Productivity and long term growth
Going for Growth 2014: United States
The United States is one of the top performers among OECD countries in terms of both productivity and labour utilisation. It has shown signs recently of a broader-based recovery taking hold with growth gaining momentum. However, protracted labour market weaknesses, which have resulted in a substantial decline in labour force participation, and the recent sluggishness in productivity have highlighted a number of policy challenges to bring trend growth rates closer to pre-crisis levels.
Previous Going for Growth recommendations include:
- Enhance active labour market policies so as to reduce long-term unemployment and raise labour force participation.
- Foster further gains in productivity and income by increasing access to high-quality primary and secondary education.
- Improve the efficiency of the tax system to avoid distorting investment decisions and counter tax avoidance.

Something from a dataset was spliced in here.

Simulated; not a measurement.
{"material": "amorphous Ti₀.₉Ta₀.₁O₁.₇₆N₀.₂ on 4H-SiC", "family": "amorphous insulators on GaN and silicon carbide", "design": {"channel": "4H-SiC", "host": "Ti", "guest": "Ta", "share": 0.1, "nitrogen": 0.1}, "what": "one periodic stack of amorphous Ti₀.₉Ta₀.₁O₁.₇₆N₀.₂ and 4H-SiC(0001), with two interfaces", "formula": "Ta3Ti30C120H24N7O69Si120", "method": "Quenched from the melt with the learned potential PET-MAD, and partly relaxed in r²SCAN with the channel's inner planes held. The barriers use this stack's line-up, HSE06 edges for the channel, and dielectric-dependent PBE0 edges for the vibrating glass. The channel is two mirrored halves, whose backs are capped with hydrogen and face each other across a gap.", "check_against_measurements": {"summary": "Barriers for holes were compared with 18 photoemission values from three groups, mostly of simple oxides on GaN. A change of insulator within one group's values was 0.63 eV off, against 1.03 eV for predicting no change, but among the metal oxides alone it was hardly better than predicting no change. Barriers for electrons failed the same check (1.6 eV off, no better than no change), and oxynitrides, the interface's own dipole and the other properties are unchecked.", "properties": {"barrier for holes": {"bar": "missed, with an error in a change of 0.63 eV, where 0.5 was allowed and predicting no change gives 1.03", "least_change_taken_as_resolved": "0.65 eV"}}, "failed": {"barrier for electrons": "an error in a change of 1.63 eV, against a bar of 0.50 and 1.60 for predicting no change"}}, "known_limit": "Against 12 measured cases on GaN and SiC, ten of this method's conduction edges were within about 0.8 eV, as often high as low. MgO's was about 3 eV too low, and that of an oxide of Al and Ti 1.5 eV too high. So a change in the barrier for electrons between insulators was no better than predicting none.", "caveats": ["By our own rule, a cell is partly crystallised if its cations' strongest Bragg peak is over half a perfect crystal's. Glassy ones have 0.15 to 0.4 of it, and some lie between.", "The hybrid's gaps of these glasses can miss those of real films by about 2 eV either way. Silica's is 9.9 eV against a measured 8.9 (Afanas'ev and Stesmans, 2000), and MgO's barriers on GaN are 2.3 eV for holes and 0.1 for electrons, against a measured 1.2 and 2.8 (Supardan and colleagues, 2019)."], "quench_ps": 13.8, "partly_crystallised": false, "strongest_bragg_peak_of_the_cations": 0.303, "barriers_ev": {"electrons": -0.291, "holes": 1.174}, "r2scan_gap_at_one_k_point_ev": 1.735, "largest_force_left_ev_angstrom": 0.157, "structure_from_learned_potential": {"lattice_angstrom": [[9.228, 5.328, 0.0], [-9.228, 5.328, 0.0], [0.0, 0.0, 43.116]], "sites_fractional": [["Si", 0.9961, 0.5062, 0.6357], ["Si", 0.1643, 0.8377, 0.6366], ["Si", 0.0001, 0.0099, 0.6372], ["Si", 0.1642, 0.3383, 0.6338], ["Si", 0.3304, 0.6695, 0.6346], ["Si", 0.3294, 0.1674, 0.6368], ["Si", 0.4937, 0.5003, 0.6374], ["Si", 0.6665, 0.8391, 0.6365], ["Si", 0.502, 0.0048, 0.6347], ["Si", 0.664, 0.3374, 0.635], ["Si", 0.8313, 0.6757, 0.6366], ["Si", 0.8326, 0.1752, 0.6365], ["C", 0.1639, 0.6712, 0.6214], ["C", 0.3324, 0.002, 0.6218], ["C", 0.1658, 0.171, 0.621], ["C", 0.3311, 0.5035, 0.6201], ["C", 0.4995, 0.8358, 0.6213], ["C", 0.496, 0.3345, 0.622], ["C", 0.663, 0.6699, 0.6225], ["C", 0.8324, 0.0062, 0.6219], ["C", 0.6667, 0.172, 0.6205], ["C", 0.8306, 0.5072, 0.6213], ["C", 0.9991, 0.8406, 0.6218], ["C", 0.9976, 0.3396, 0.6209], ["Si", 0.1659, 0.6673, 0.5774], ["Si", 0.333, 0.0003, 0.5776], ["Si", 0.1665, 0.167, 0.5774], ["Si", 0.3332, 0.5005, 0.577], ["Si", 0.5003, 0.8335, 0.5773], ["Si", 0.4989, 0.3333, 0.5778], ["Si", 0.666, 0.6672, 0.578], ["Si", 0.8333, 0.001, 0.5778], ["Si", 0.6669, 0.1676, 0.5771], ["Si", 0.8329, 0.5016, 0.5775], ["Si", 0.9998, 0.8347, 0.5778], ["Si", 0.9992, 0.3344, 0.5772], ["C", 0.1667, 0.5, 0.5627], ["C", 0.3333, 0.8333, 0.5627], ["C", 0.1667, 1.0, 0.5627], ["C", 0.3333, 0.3333, 0.5627], ["C", 0.5, 0.6667, 0.5627], ["C", 0.5, 0.1667, 0.5627], ["C", 0.6667, 0.5, 0.5627], ["C", 0.8333, 0.8333, 0.5627], ["C", 0.6667, 1.0, 0.5627], ["C", 0.8333, 0.3333, 0.5627], ["C", 0.0, 0.6667, 0.5627], ["C", 0.0, 0.1667, 0.5627], ["Si", 0.1667, 0.5, 0.5188], ["Si", 0.3333, 0.8333, 0.5188], ["Si", 0.1667, 1.0, 0.5188], ["Si", 0.3333, 0.3333, 0.5188], ["Si", 0.5, 0.6667, 0.5188], ["Si", 0.5, 0.1667, 0.5188], ["Si", 0.6667, 0.5, 0.5188], ["Si", 0.8333, 0.8333, 0.5188], ["Si", 0.6667, 1.0, 0.5188], ["Si", 0.8333, 0.3333, 0.5188], ["Si", 0.0, 0.6667, 0.5188], ["Si", 0.0, 0.1667, 0.5188], ["C", 0.1667, 0.6667, 0.5042], ["C", 0.3333, 0.0, 0.5042], ["C", 0.1667, 0.1667, 0.5042], ["C", 0.3333, 0.5, 0.5042], ["C", 0.5, 0.8333, 0.5042], ["C", 0.5, 0.3333, 0.5042], ["C", 0.6667, 0.6667, 0.5042], ["C", 0.8333, 0.0, 0.5042], ["C", 0.6667, 0.1667, 0.5042], ["C", 0.8333, 0.5, 0.5042], ["C", 0.0, 0.8333, 0.5042], ["C", 0.0, 0.3333, 0.5042], ["Si", 0.1667, 0.6667, 0.4604], ["Si", 0.3333, 0.0, 0.4604], ["Si", 0.1667, 0.1667, 0.4604], ["Si", 0.3333, 0.5, 0.4604], ["Si", 0.5, 0.8333, 0.4604], ["Si", 0.5, 0.3333, 0.4604], ["Si", 0.6667, 0.6667, 0.4604], ["Si", 0.8333, 0.0, 0.4604], ["Si", 0.6667, 0.1667, 0.4604], ["Si", 0.8333, 0.5, 0.4604], ["Si", 0.0, 0.8333, 0.4604], ["Si", 0.0, 0.3333, 0.4604], ["C", 1.0, 0.5, 0.4459], ["C", 0.1667, 0.8333, 0.4459], ["C", 0.0, 0.0, 0.4459], ["C", 0.1667, 0.3333, 0.4459], ["C", 0.3333, 0.6667, 0.4459], ["C", 0.3333, 0.1667, 0.4459], ["C", 0.5, 0.5, 0.4459], ["C", 0.6667, 0.8333, 0.4459], ["C", 0.5, 1.0, 0.4459], ["C", 0.6667, 0.3333, 0.4459], ["C", 0.8333, 0.6667, 0.4459], ["C", 0.8333, 0.1667, 0.4459], ["Si", 1.0, 0.5, 0.402], ["Si", 0.1667, 0.8333, 0.402], ["Si", 0.0, 0.0, 0.402], ["Si", 0.1667, 0.3333, 0.402], ["Si", 0.3333, 0.6667, 0.402], ["Si", 0.3333, 0.1667, 0.402], ["Si", 0.5, 0.5, 0.402], ["Si", 0.6667, 0.8333, 0.402], ["Si", 0.5, 1.0, 0.402], ["Si", 0.6667, 0.3333, 0.402], ["Si", 0.8333, 0.6667, 0.402], ["Si", 0.8333, 0.1667, 0.402], ["C", 0.1667, 0.6667, 0.3874], ["C", 0.3333, 0.0, 0.3874], ["C", 0.1667, 0.1667, 0.3874], ["C", 0.3333, 0.5, 0.3874], ["C", 0.5, 0.8333, 0.3874], ["C", 0.5, 0.3333, 0.3874], ["C", 0.6667, 0.6667, 0.3874], ["C", 0.8333, 0.0, 0.3874], ["C", 0.6667, 0.1667, 0.3874], ["C", 0.8333, 0.5, 0.3874], ["C", 0.0, 0.8333, 0.3874], ["C", 0.0, 0.3333, 0.3874], ["H", 0.1667, 0.6667, 0.3626], ["H", 0.3333, 0.0, 0.3626], ["H", 0.1667, 0.1667, 0.3626], ["H", 0.3333, 0.5, 0.3626], ["H", 0.5, 0.8333, 0.3626], ["H", 0.5, 0.3333, 0.3626], ["H", 0.6667, 0.6667, 0.3626], ["H", 0.8333, 0.0, 0.3626], ["H", 0.6667, 0.1667, 0.3626], ["H", 0.8333, 0.5, 0.3626], ["H", 0.0, 0.8333, 0.3626], ["H", 0.0, 0.3333, 0.3626], ["Si", 0.0008, 0.501, 0.0077], ["Si", 0.1669, 0.839, 0.9997], ["Si", 0.0009, 0.0028, 0.0003], ["Si", 0.1699, 0.3331, 0.9999], ["Si", 0.3403, 0.6698, 0.9981], ["Si", 0.3371, 0.1664, 0.0003], ["Si", 0.5031, 0.5004, 0.9998], ["Si", 0.6676, 0.8351, 0.9996], ["Si", 0.4963, 0.9976, 0.9983], ["Si", 0.6707, 0.3358, 0.9949], ["Si", 0.8337, 0.6723, 0.9997], ["Si", 0.8318, 0.1634, 0.0008], ["C", 0.1696, 0.6693, 0.0128], ["C", 0.334, 0.999, 0.0153], ["C", 0.1696, 0.1678, 0.0147], ["C", 0.3348, 0.5013, 0.0136], ["C", 0.5015, 0.8356, 0.0142], ["C", 0.505, 0.3339, 0.0136], ["C", 0.6668, 0.6684, 0.0151], ["C", 0.8336, 0.9999, 0.0157], ["C", 0.6651, 0.1675, 0.0123], ["C", 0.8335, 0.5019, 0.0136], ["C", 0.0008, 0.8353, 0.0146], ["C", 0.0011, 0.3336, 0.0148], ["Si", 0.1681, 0.668, 0.0586], ["Si", 0.3337, 0.0001, 0.0585], ["Si", 0.1675, 0.1668, 0.0583], ["Si", 0.3343, 0.5004, 0.0578], ["Si", 0.5007, 0.8339, 0.0579], ["Si", 0.5013, 0.3332, 0.0576], ["Si", 0.6666, 0.6674, 0.0583], ["Si", 0.8328, 0.9993, 0.0587], ["Si", 0.6651, 0.1665, 0.0572], ["Si", 0.8319, 0.4998, 0.0586], ["Si", 0.0001, 0.8342, 0.0583], ["Si", 0.0002, 0.3327, 0.0592], ["C", 0.1667, 0.5, 0.0729], ["C", 0.3333, 0.8333, 0.0729], ["C", 0.1667, 1.0, 0.0729], ["C", 0.3333, 0.3333, 0.0729], ["C", 0.5, 0.6667, 0.0729], ["C", 0.5, 0.1667, 0.0729], ["C", 0.6667, 0.5, 0.0729],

- Raise the efficiency of the healthcare sector to address the comparatively high spending and low coverage of health care.
- Reduce producer supports to agriculture that distorts trade and production, by reducing production-related subsidies and remaining agricultural product import barriers.
Actions taken: Notable reforms in these areas over the past two years include:
- Implementation of the Affordable Care Act, which extends the health insurance coverage. The launch has been slowed down by technical problems, but is now under way. Nevertheless, further reforms will be needed to fully address the high costs.
- Community colleges are receiving funding to develop programs with employers for the unemployed. Also, implementation of common standards and competencies in secondary schools is on-going, supported by the “Race to the top” initiative.
The report also discusses the possible impact of structural reforms on other policy objectives (fiscal consolidation, rebalancing the current account and reducing income inequality). In the case of the United States, reforms in the area of education as well as improved access to health care should contribute to higher equality of opportunity, helping to reduce income inequalities.